While Harvard’s undergraduates have always been required to undertake certain courses in the General Education curriculum, the newly designed Gen Ed program introduces new requirements - including a recently introduced requirement in the study of data.
Described as the ‘cornerstone’ of of the Harvard College curriculum, Gen Ed courses are termed on the college’s website as: “unusually explicit in connecting the subjects you study to the people you will become and the world beyond the classroom. Transcending disciplinary divisions, they demonstrate the value of embedding what you will learn in your concentrations within the broader context of the liberal arts.”
More succinctly, they form the basis for the foundation of a student’s diverse undergraduate learning experience at Harvard, with the new changes - four years in the planning - aimed at equipping students for life outside of the classroom more explicitly than departmental classes might be able to do.
According to the Harvard Crimson, under the College’s new system, instead of taking one class in each of the traditional eight categories, students must take one class in each of four categories: Aesthetics and Culture; Histories, Societies, Individuals; Science and Technology in Society; and Ethics and Civics.
The new program also requires students to take three departmental courses spanning the Faculty of Arts and Sciences’s divisions: Arts and Humanities, Social Sciences, and Sciences or Engineering and Applied Sciences.
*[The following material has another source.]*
Laboratory data

CaC2 (298 K) was studied experimentally, and its standard entropy equals 70 J/(mol K).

The biggest change to the Gen Ed program is the introduction of a new requirement in quantitative reasoning with data. While most of the changes to the Gen Ed program were decided upon in 2016, Harvard Faculty voted last semester to finalize this last piece of the puzzle as they sought to encourage students to think critically about data and explore how “quantitative approaches to analyzing data, drawing conclusions, and making predictions to answer questions” applies to their education and development as a whole.
The good news for concerned students is that the new Gen Ed program also sees a relaxation in the pass-fail requirements of these key courses. Under the new system, students can fulfill up to half of their Gen Ed and distributional requirements on a pass-fail standard (meaning they don’t have to count the result towards their final GPA or Grade Point Average if they choose not to). This represents a significant change from the previous policy, which only allowed students to take one of eight Gen Ed classes pass-fail. As the Harvard Crimson explains it: “specifically, one of the four Gen Ed courses and all three of the distributional requirements can now be taken pass-fail.”
Whatever the case the new requirement changes are evidence of Harvard’s continued determination to evolve in an increasingly changing education and post study/ professional environment universe.